AI Transformation Is Mostly a Leadership Challenge
Companies keep treating AI as a technology problem and hand it to the tech team. The reason most transformations stall is sitting in the leadership room.

I led our agency through its restructuring during our AI transition, so I'll say plainly what the vendors won't: AI transformation is mostly a leadership challenge, not a technology one. The models are the easy part. The hard part is people, incentives, fear, and decision-making, and none of that lives in the IT department.
When a transformation stalls, leaders tend to blame the tools or the team. In my experience the real bottleneck is almost always at the top: unclear priorities, mixed signals about job security, and a refusal to change how the organization actually works.
Why the conventional wisdom is wrong
The conventional approach buys a platform, assigns it to the tech team, and waits for transformation to happen. It treats AI as software to install. But AI changes how people work, what their roles mean, and who holds power, and you cannot delegate that kind of change to a tools team. It belongs to leadership.
Employees resist AI when they fear it's coming for their jobs, and only leadership can address that honestly.
Without clear priorities from the top, teams scatter across dozens of low-value experiments.
The McKinsey research consistently ties AI value to CEO oversight and governance, not just tooling.
What is actually true
AI transformation succeeds when leadership does the human work: setting a clear direction, being honest about how roles will change, redesigning processes and incentives, and modeling adoption from the top. The technology follows. Skip the leadership work and the best platform in the world will sit unused while people quietly protect the old way.
People don't resist tools. They resist uncertainty, lost status, and change imposed without explanation. That's a leadership problem with a leadership solution. When a capable team won't adopt a perfectly good system, it is almost never because the system is hard. It is because no one has told them honestly what it means for them, so they assume the worst and dig in.
There's also an incentive problem leaders forget to look at. If you ask people to embrace AI while their bonuses, targets, and status still reward the old manual way of working, they will rationally keep doing the old thing. Transformation requires rewiring what the organization actually rewards, and only leadership can touch those levers.
What we learned at TTGC
Our own transition taught me this firsthand. The technical rollout was straightforward; the organizational change was not. People needed to know their roles were evolving, not vanishing, and they needed to see leadership using the same tools and changing the same habits we asked of them. Restructuring the org, naming new roles, and being honest about what was changing mattered far more than any model we adopted.

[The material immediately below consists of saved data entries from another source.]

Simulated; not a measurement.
{"formula": "HgCdSe2", "space_group": "Cm", "property": "electric field gradients and quadrupole couplings", "method": {"name": "r²SCAN+rVV10", "program": "dft", "known_error": "In our tests on 74 crystals, 83 quadrupole couplings of various elements lay typically 10% from the measured ones, and within 25% four times in five, though small ones can be far off."}, "notes": ["The gradients are for atoms at rest. Vzz is the tensor's principal value of largest size. A coupling is the size of eQVzz/h, for the isotope's tabulated quadrupole moment Q (Stone, IAEA, INDC(NDS)-0833, 2021). A site's number counts its element's sites in the structure's order. The gradients are calculated with harder PAW data than usual, which can change the gradients at elements other than Hg by about a tenth.", "Spin–orbit coupling is left out, which can move the gradients at and beside Hg. In our tests it moved some heavy elements' by next to nothing, and Bi's in Bi₂Se₃ by over half.", "The remaining notes are on the crystal's structure and ground state.", "With spin–orbit coupling a gap in r²SCAN+rVV10 is usually too narrow, so it needn't be nearer the real one than the gap without."], "caution": "Some of these results are doubtful; see the notes after them.", "values": {"sites": {"Cd1": {"Vzz_1e21_V_per_m2": 0.48, "asymmetry": 0.19}, "Cd2": {"Vzz_1e21_V_per_m2": 0.46, "asymmetry": 0.72}, "Se1": {"Vzz_1e21_V_per_m2": 5.4, "asymmetry": 0.96}, "Se2": {"Vzz_1e21_V_per_m2": -5.56, "asymmetry": 0.01}, "Se3": {"Vzz_1e21_V_per_m2": 5.51, "asymmetry": 0.95}, "Se4": {"Vzz_1e21_V_per_m2": 5.34, "asymmetry": 0.0}}}, "structure": {"cell": {"a": 14.368, "b": 4.334, "c": 7.486, "beta": 100.07}, "sites": [["Hg", "2a", 0, 0, 0], ["Hg", "2a", 0.2498, 0, 0.747], ["Cd", "2a", 0.5001, 0, 0.4979], ["Cd", "2a", 0.7504, 0, 0.2469], ["Se", "2a", 0.1885, 0, 0.0624], ["Se", "2a", 0.4379, 0, 0.8098], ["Se", "2a", 0.6865, 0, 0.5573], ["Se", "2a", 0.9371, 0, 0.3139]], "relaxed_in": "r²SCAN+rVV10", "starting_structure": "a calculated one from the Alexandria database"}, "ground_state": {"method": "r²SCAN+rVV10", "program": "dft", "energy_above_hull_meV_per_atom": 17, "magnetic_order": "none"}, "notes_on_the_results": {"notes": ["Where the asymmetry is near 1, Vzz's sign and axis say little.", "The remaining notes are on the crystal's structure and ground state.", "In r²SCAN+rVV10, a gap as narrow as this crystal's is often half the real one, or less."]}, "run_times": {"this_property": ["r²SCAN+rVV10 single point with electric field gradients (8 atoms, 200 k-points, 800 eV cutoff): 1.9 min on 4 vCPUs (AMD EPYC)."]}}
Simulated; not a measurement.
{"formula": "Fe4Ni15Cu", "space_group": "P4/mmm", "property": "magnetic ground state among collinear orders", "method": {"name": "r²SCAN", "program": "dft", "known_error": "On metals of V to Ni other than oxides and halides in our tests, it told rightly whether a magnet has a net moment or is an antiferromagnet in 82 of 96, made strong magnets' net moments 14% too large on average, and gave moments to 13 of 22 that have no magnetic order. Its competing phases and elements may have used any of our builds. Put on one zero, their energies agreed within 0.13 meV per atom in nine of ten, but about one magnetic run in fifty ended in another state."}, "notes": ["The moments are spins alone, and a site's is that within a sphere whose radius is about 0.4 of its atom's shortest bond.", "A label such as Fe1 counts that element's sites, in the structure's order.", "Moments that are too large can reverse the polarisation's sign, as they do in iron.", "r²SCAN puts the magnetic metals Cr, Fe and Co too low in energy beside many of their compounds, so one that has been made can seem unstable, most of all where that element is among its competing phases.", "In our tests r²SCAN made most magnetic metals' net moments too large, a few by over half. A weak moment can be several times too large, and even a large one may not be real."], "caution": "Some of these results are doubtful; see the notes after them.", "values": {"magnetic_order": "ferromagnetic", "kind_of_order_is_decided_in_this_method": true, "net_moment_μB_per_formula_unit": 22.77, "magnetisation_T": 1.23, "site_moments_μB": {"Fe1": 3.15, "Fe2": 3.18, "Ni1": 0.68, "Ni2": 0.81, "Ni3": 0.79, "Ni4": 0.8, "Ni5": 0.72, "Ni6": 0.81}, "spin_polarisation_at_fermi_level_percent": -53, "list_of_orders": [{"order": "parallel spins", "energy_meV_per_magnetic_atom": 0}, {"order": "spins opposed in none of the Fe1–Fe1 pairs at 3.51 Å, none of the Fe2–Fe2 pairs at 3.51 Å, none of the Fe1–Fe2 pairs at 3.54 Å and all of the Fe1–Fe1 pairs at 6.94 Å", "energy_meV_per_magnetic_atom": 8.9}, {"order": "spins opposed in none of the Fe1–Fe1 pairs at 3.51 Å, 1/5 of the Fe2–Fe2 pairs at 3.51 Å, none of the Fe1–Fe2 pairs at 3.54 Å and none of the Fe1–Fe1 pairs at 6.94 Å", "energy_meV_per_magnetic_atom": 28}, {"order": "spins opposed in all of the Fe1–Fe1 pairs at 3.51 Å, 4/5 of the Fe2–Fe2 pairs at 3.51 Å, none of the Fe1–Fe2 pairs at 3.54 Å and none of the Fe1–Fe1 pairs at 6.94 Å", "energy_meV_per_magnetic_atom": 108}]}, "structure": {"cell": {"a": 3.511, "c": 17.534}, "sites": [["Fe", "2g", 0, 0, 0.1979], ["Fe", "2g", 0, 0, 0.3996], ["Ni", "1c", 0.5, 0.5, 0], ["Ni", "2e", 0, 0.5, 0.5], ["Ni", "2h", 0.5, 0.5, 0.2002], ["Ni", "2h", 0.5, 0.5, 0.3999], ["Ni", "4i", 0, 0.5, 0.1006], ["Ni", "4i", 0, 0.5, 0.2997], ["Cu", "1a", 0, 0, 0]], "relaxed_in": "r²SCAN", "starting_structure": "a calculated one from the Alexandria database"}, "ground_state": {"method": "r²SCAN", "program": "dft", "energy_above_hull_meV_per_atom": 8}, "notes_on_the_results": {"notes": ["By their coarse meshes of k-points, the list's energies can be several meV off.", "The polarisation is averaged over about 0.1 eV, and is negative since it favours the minority spin.", "This is the lowest state found from 27 collinear starts. The list's distances and energies, per Fe or Ni atom, are from rougher runs with fewer k-points, on the structure relaxed from parallel spins. With the two compared states relaxed and with the full k-points, the best other state lies 7.5 meV per Fe or Ni atom higher. The list leaves out further states, from +37 up."]}}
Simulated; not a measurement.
{"formula": "Na3AgS2", "space_group": "Ibam", "property": "spin–orbit splittings at the band edges", "method": {"name": "r²SCAN with spin–orbit coupling", "program": "dft", "known_error": "In our tests on 11 semiconductors with no atom heavier than tellurium, r²SCAN's split-off energies were typically 5% under the measured ones (in Carrier and Wei, arXiv:cond-mat/0403409), while its gaps are usually too narrow, and its spin splittings have had only one test against measurement (Sakano et al., arXiv:1205.3005)."}, "notes": ["The bands, and so the gap, were made self-consistent with spin–orbit coupling, with no atom moved.", "The crystal has an inversion, which with time reversal keeps every level twofold, so no band's spins are split.", "Coordinates of k are in the reciprocal axes of the conventional cell.", "The remaining notes are on the crystal's structure and ground state.", "r²SCAN puts Cu's and Ag's filled d levels too high, so such a compound's gap is typically 0.6 to 1.1 eV too narrow, and can close."], "caution": "The crystal's structure or ground state is in some doubt; see the notes after the results.", "structure": {"cell": {"a": 6.4, "b": 12.566, "c": 6.876}, "sites": [["Na", "4a", 0, 0, 0.25], ["Na", "8g", 0, 0.2665, 0.25], ["Ag", "4d", 0.5, 0, 0], ["S", "8j", 0.2302, 0.1313, 0]], "relaxed_in": "r²SCAN", "starting_structure": "a measured one from the Crystallography Open Database"}, "values": {"r²SCAN_gap_without_the_coupling_eV": 2.68, "r²SCAN_gap_with_the_coupling_eV": 2.67, "valence_top_at": "zone-boundary point k = (0.5, 0.5, 0)", "conduction_bottom_at": "Γ", "valence_spin_splitting_meV": 0, "valence_spin_splitting_coefficient_α_eV_Å": 0, "conduction_spin_splitting_meV": 0, "conduction_spin_splitting_coefficient_α_eV_Å": 0}, "ground_state": {"method": "r²SCAN", "program": "dft", "energy_above_hull_meV_per_atom": 0, "magnetic_order": "none"}, "notes_on_the_results": {"notes": ["Without the coupling, neither edge is a threefold level that lies clear of the other bands, so no split-off energy is given.", "The remaining notes are on the crystal's structure and ground state.", "Learned potentials relaxed some other structures of this formula and put them higher, and DFT didn't calculate them, so one may still be lower."]}, "run_times": {"this_property": ["r²SCAN+SOC single point with band energies (12 atoms, 32 k-points, with a search for the band edges over many further k-points): 13 s on 16 vCPUs (AMD EPYC)."]}}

When we now guide clients, we spend more time in the leadership room than the server room, because that is where transformations are won or lost.
The hardest and most important conversations were never about technology. They were about people: who does what now, what happens to roles the AI touches, and how we keep trust while everything shifts. Leaders who avoided those conversations to seem decisive on tooling found their rollouts quietly stalling. Leaders who had them, even when they were uncomfortable, got teams that moved with them instead of against them.
The honest take
If your AI transformation is stalling, don't look at the technology first. Look at whether leadership has set a clear direction, addressed people's fears, and changed how the organization actually operates. Buying AI is easy. Leading people through what it changes is the real work, and it cannot be outsourced to a tools team. Own it from the top, or watch it stall.
Sources
McKinsey & Company, The State of AI (2024) — on CEO oversight and governance as drivers of AI value. mckinsey.com
TTGC — lessons from leading our own AI transition and organizational restructuring.